Detect centre and angle of rectangles in an image using Opencv
approx = cv2.approxPolyDP(cnt,epsilon,True) creates an approximated polygon of a given closed contour. The line segments in the polygon are of variable length, resulting in incorrect moment computation as it expects the points to be sampled from a regular grid to give you the correct center.
There are three solutions to your problem:
- Use moments of original contours before calling the method for polygon approximation.
- Use drawContours to generate the mask of the regions inside each closed contour and then use moments of the generated mask to compute the center.
- Sample points at unit distance along each line segment of your closed polygon and use the resulting collections of points to compute the moments yourself. This should give you the same center.
Here is how you can do it:
- Connected component labeling in order to detect each pattern (in your case the rectangles)
- Separate the patterns in different images
- (optional) if the pattern are not all rectangles, then use shape indexes to discriminate them
- Compute the main axis using Principal Component Analysis (PCA), it will give you the angle you are looking for.
This is how you can do it with minAreaRect function of openCV. It's written in C++ but probably you can adapt that easily, since nearly only OpenCV functions were used.
cv::Mat input = cv::imread("../inputData/rectangles.png");
cv::Mat gray;
cv::cvtColor(input,gray,CV_BGR2GRAY);
// since your image has compression artifacts, we have to threshold the image
int threshold = 200;
cv::Mat mask = gray > threshold;
cv::imshow("mask", mask);
// extract contours
std::vector<std::vector<cv::Point> > contours;
cv::findContours(mask, contours, CV_RETR_EXTERNAL, CV_CHAIN_APPROX_NONE);
for(int i=0; i<contours.size(); ++i)
{
// fit bounding rectangle around contour
cv::RotatedRect rotatedRect = cv::minAreaRect(contours[i]);
// read points and angle
cv::Point2f rect_points[4];
rotatedRect.points( rect_points );
float angle = rotatedRect.angle; // angle
// read center of rotated rect
cv::Point2f center = rotatedRect.center; // center
// draw rotated rect
for(unsigned int j=0; j<4; ++j)
cv::line(input, rect_points[j], rect_points[(j+1)%4], cv::Scalar(0,255,0));
// draw center and print text
std::stringstream ss; ss << angle; // convert float to string
cv::circle(input, center, 5, cv::Scalar(0,255,0)); // draw center
cv::putText(input, ss.str(), center + cv::Point2f(-25,25), cv::FONT_HERSHEY_COMPLEX_SMALL, 1, cv::Scalar(255,0,255)); // print angle
}
resulting in this image:
as you can see, the angles are probably not what you want (because they randomly use the longer or the smaller line as reference). You can instead extract the longer sides of the rectangles and compute the angle manually.

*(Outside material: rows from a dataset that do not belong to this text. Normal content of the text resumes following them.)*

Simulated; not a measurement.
{"formula": "La2In3", "space_group": "Fdd2", "property": "plasma frequency and Fermi velocity", "method": {"name": "r²SCAN", "program": "The DFT code and BoltzTraP2 26.3.1", "known_error": "In our tests on 28 metals, its plasma frequencies missed the measured ones by 13% in the median and were mostly too high, most of all in the magnets Fe and FeSn, at 1.7 and 2.6 times the measured."}, "notes": ["BoltzTraP2 interpolated the bands from 804 irreducible k-points. The sums over the Fermi surface are at 300 K, without spin–orbit coupling. The plasma frequency is Drude's, unscreened. All electrons are taken to have one mean free path λ, which isn't calculated. Correlations that make electrons heavier are left out."], "structure": {"cell": {"a": 11.242, "b": 16.574, "c": 6.414}, "sites": [["La", "16b", 0.0756, 0.1988, 0], ["In", "8a", 0, 0, 0.1702], ["In", "16b", 0.0687, 0.1189, 0.5066]], "relaxed_in": "r²SCAN", "starting_structure": "a guess, made by putting other elements into a known structure and scaling its cell"}, "values": {"plasma_frequency_eV": 2.07, "rms_fermi_velocity_1e5_m_per_s": 2.44, "resistivity_times_mean_free_path_1e-16_ohm_m2": 30.6, "lowest_plasma_frequency_eV": 1.51, "highest_plasma_frequency_eV": 2.34, "resistivity_times_mean_free_path_along_best_axis_1e-16_ohm_m2": 25.1, "resistivity_times_mean_free_path_along_worst_axis_1e-16_ohm_m2": 49.1}, "ground_state": {"method": "r²SCAN", "program": "dft", "energy_above_hull_meV_per_atom": 26, "magnetic_order": "none"}, "notes_on_the_results": {"notes": ["The plasma frequency is 2.34 eV along c, 2.26 along a and 1.51 along b, with a root mean square of 2.07. On their own k-mesh, these sums have 0.82 states per eV and atom at the Fermi level.", "The resistivity times λ is 25.1 × 10⁻¹⁶ Ω m² along c, 26.4 along a and 49.1 along b, with a harmonic mean of 30.6."]}, "run_times": {"this_property": ["r²SCAN single point with band energies, 7 runs (10 atoms, 144 k-points): from 9 s (bands at 51 k-points) to 47 s (bands at 320 k-points) on 16 vCPUs, summing to 3.2 min.", "BoltzTraP2, band interpolation and Boltzmann transport, 4 runs (10 atoms, 6 bands): from 3 s (51 irreducible k-points) to 5 s (804 irreducible k-points) on 4 vCPUs (AMD EPYC), summing to 14 s.", "Together these used 53 vCPU-minutes."]}}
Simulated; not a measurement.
{"formula": "MgMn2(BO3)2", "space_group": "R-3", "property": "band gap", "method": {"name": "HSE06, without phonons or spin–orbit coupling", "program": "dft"}, "notes": ["Excitations within a partly filled d shell can absorb light far below this gap.", "Coordinates of k are in the reciprocal axes of the conventional cell.", "The remaining notes are on the crystal's structure and ground state.", "r²SCAN+U can choose the wrong magnetic order, or give one to a crystal that really has none."], "caution": "The crystal's structure or ground state is in some doubt; see the notes after the results.", "structure": {"cell": {"a": 4.861, "c": 15.802}, "sites": [["Mg", "3a", 0, 0, 0], ["Mn", "6c", 0, 0, 0.1933], ["B", "6c", 0, 0, 0.4146], ["O", "18f", 0.0303, 0.4054, 0.2499]], "relaxed_in": "r²SCAN+U (U = 1.7 eV on Mn)", "starting_structure": "a calculated one from the Alexandria database"}, "values": {"band_gap_eV": 4.9, "gap_type": "indirect", "valence_top_at": "zone-boundary point k = (0.5, 0, 0.5)", "conduction_bottom_at": "Γ", "least_direct_gap_eV": 5.1, "least_direct_gap_at": "Γ", "sizes_of_the_largest_moments_within_atomic_spheres_μB": {"Mn": 4.17}}, "ground_state": {"method": "r²SCAN+U", "program": "dft", "energy_above_hull_meV_per_atom": 8, "band_gap_eV": 3.89, "magnetic_order": "antiferromagnetic"}, "notes_on_the_results": {"notes": ["The remaining notes are on the crystal's structure and ground state.", "The crystal's relaxation moved far from the starting structure.", "The crystal's relaxation began in space group P-1 with 11 atoms in the primitive cell, and ended within 0.03 Å of the higher symmetry of space group R-3."], "on_the_method": {"known_error": "We have no test on such salts of divalent manganese, and in our tests on ten ionic halides without moments, to which it gave 4 to 6 eV, HSE06 was 1.1 to 2.6 eV narrower than the measured band gap."}}, "run_times": {"this_property": ["HSE06 single point with band energies (11 atoms, 4×4×4 k-mesh, bands at 1 k-point, spin-polarised): 24 s on 16 vCPUs (AMD EPYC)."]}}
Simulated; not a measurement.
{"formula": "Mg3Cu8Zn", "space_group": "R3m", "property": "Bader charges", "method": {"name": "r²SCAN, with Bader's analysis of the density", "program": "our DFT code", "known_error": "In our tests on over 100 crystals, our DFT code's and VASP's mean charges of an element differed by 0.01 e in the median, and by about 0.3 e at most, in perchlorates, where our DFT code's match a calculation with all the electrons."}, "notes": ["Sites are numbered by element in the order of the structure's list, and are given only where an element's atoms differ by 0.05 e or more.", "A Bader charge is not an oxidation state: in a salt it's usually smaller, and in an alloy it also counts how the atoms share the space.", "Our own script averages the atoms' charges, and gives any maximum of the density on a bond between two like atoms of a non-metal or metalloid to those atoms.", "Electrons between the atoms, as in an electride, count as an atom's unless the density has a maximum there."], "values": {"mean_charges_e": {"Mg": 1.57, "Cu": -0.59, "Zn": 0.03}, "charges_of_unlike_sites_e": {"Cu1": -0.41, "Cu2": -0.78, "Cu3": -0.63, "Cu4": -0.56}, "mean_basin_volumes_Å3": {"Mg": 6.1, "Cu": 16.3, "Zn": 16.1}}, "structure": {"cell": {"a": 4.881, "c": 23.917}, "sites": [["Mg", "3a", 0, 0, 0], ["Mg", "3a", 0, 0, 0.1272], ["Mg", "3a", 0, 0, 0.506], ["Cu", "3a", 0, 0, 0.3149], ["Cu", "3a", 0, 0, 0.8151], ["Cu", "9b", 0.167, 0.833, 0.3977], ["Cu", "9b", 0.1667, 0.8333, 0.899], ["Zn", "3a", 0, 0, 0.6284]], "relaxed_in": "r²SCAN", "starting_structure": "a calculated one from the Alexandria database"}, "ground_state": {"method": "r²SCAN", "program": "our DFT code", "energy_above_hull_meV_per_atom": 25, "magnetic_order": "none"}, "run_times": {"this_property": ["Our DFT code, r²SCAN single point with Bader charges (12 atoms, 500 k-points): 57 s on 4 vCPUs (AMD EPYC)."]}}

If you choose the longer edge of the rotated rects and compute the angle from it it looks like this:
// choose the longer edge of the rotated rect to compute the angle
cv::Point2f edge1 = cv::Vec2f(rect_points[1].x, rect_points[1].y) - cv::Vec2f(rect_points[0].x, rect_points[0].y);
cv::Point2f edge2 = cv::Vec2f(rect_points[2].x, rect_points[2].y) - cv::Vec2f(rect_points[1].x, rect_points[1].y);
cv::Point2f usedEdge = edge1;
if(cv::norm(edge2) > cv::norm(edge1))
usedEdge = edge2;
cv::Point2f reference = cv::Vec2f(1,0); // horizontal edge
angle = 180.0f/CV_PI * acos((reference.x*usedEdge.x + reference.y*usedEdge.y) / (cv::norm(reference) *cv::norm(usedEdge)));
giving this result, which should be what you are looking for!
EDIT: It looks like the op doesn't use the input image he posted, because reference rectangle centres would lie outside of the image.

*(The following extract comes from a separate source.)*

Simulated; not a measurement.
{"formula": "Fr2HF", "space_group": "I4_1/amd", "property": "spin–orbit splittings at the band edges", "method": {"name": "r²SCAN with spin–orbit coupling", "program": "dft", "known_error": "In our tests on 11 semiconductors with no atom heavier than tellurium, r²SCAN's split-off energies were typically 5% under the measured ones (in Carrier and Wei, arXiv:cond-mat/0403409), while its gaps are usually too narrow, and its spin splittings have had only one test against measurement (Sakano et al., arXiv:1205.3005)."}, "notes": ["The bands, and so the gap, were made self-consistent with spin–orbit coupling, with no atom moved.", "The crystal has an inversion, which with time reversal keeps every level twofold, so no band's spins are split.", "Coordinates of k are in the reciprocal axes of the conventional cell.", "The remaining notes are on the crystal's structure and ground state.", "Nearly all the compounds of Fr from which the hull is built are copies of like elements' compounds, so a missing competing phase is likelier than usual.", "The gap in r²SCAN+rVV10 is typically 20 to 30% too narrow, by our tests."], "structure": {"origin_choice": 2, "cell": {"a": 6.214, "c": 12.467}, "sites": [["Fr", "8e", 0, 0.25, 0.1325], ["H", "4a", 0, 0.75, 0.125], ["F", "4b", 0, 0.25, 0.375]], "relaxed_in": "r²SCAN+rVV10", "starting_structure": "a guess, made by putting other elements into another crystal's structure, with its cell estimated from like compounds, by learned potentials and a fit to DFT's volumes"}, "values": {"r²SCAN_gap_without_the_coupling_eV": 2.99, "r²SCAN_gap_with_the_coupling_eV": 2.97, "valence_top_at": "near k = (0.5, 0.49, 0.5)", "conduction_bottom_at": "near k = (0.5, 0.49, 0)", "valence_spin_splitting_meV": 0, "valence_spin_splitting_coefficient_α_eV_Å": 0, "conduction_spin_splitting_meV": 0, "conduction_spin_splitting_coefficient_α_eV_Å": 0}, "ground_state": {"method": "r²SCAN+rVV10", "program": "dft", "energy_above_hull_meV_per_atom": 3, "magnetic_order": "none"}, "notes_on_the_results": {"notes": ["Without the coupling, neither edge is a threefold level that lies clear of the other bands, so no split-off energy is given."]}, "run_times": {"this_property": ["r²SCAN single point, 2 runs (8 atoms): 13 s (36 k-points) and 18 s (144 k-points) on 4 vCPUs (Intel Xeon).", "r²SCAN single point with band energies, 3 runs (8 atoms, 36 k-points): from 14 s (bands at 19 k-points) to 29 s (bands at 49 k-points) on 4 vCPUs (Intel Xeon), summing to 64 s.", "r²SCAN+SOC single point with band energies (8 atoms, 36 k-points, with a search for the band edges over many further k-points): 95 s on 16 vCPUs (Intel Xeon).", "Together these used 32 vCPU-minutes."]}}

Using this input (manually rescaled but probably still not optimal):
I get those results (blue dots are reference rectangle centers provided by the op):
Comparing the reference with the detections:
reference (x,y,angle) detection (x,y,angle)
(320,240,0) (320, 240, 180) // angle 180 is equal to angle 0 for lines
(75,175,90) (73.5, 174.5, 90)
(279,401,170) (279.002, 401.824, 169.992)
(507,379,61) (507.842, 379.75, 61.1443)
(545,95,135) (545.75, 94.25, 135)
(307,79,37) (306.756, 77.8384, 37.1042)
I would love to see the REAL input image though, maybe the result will be even better.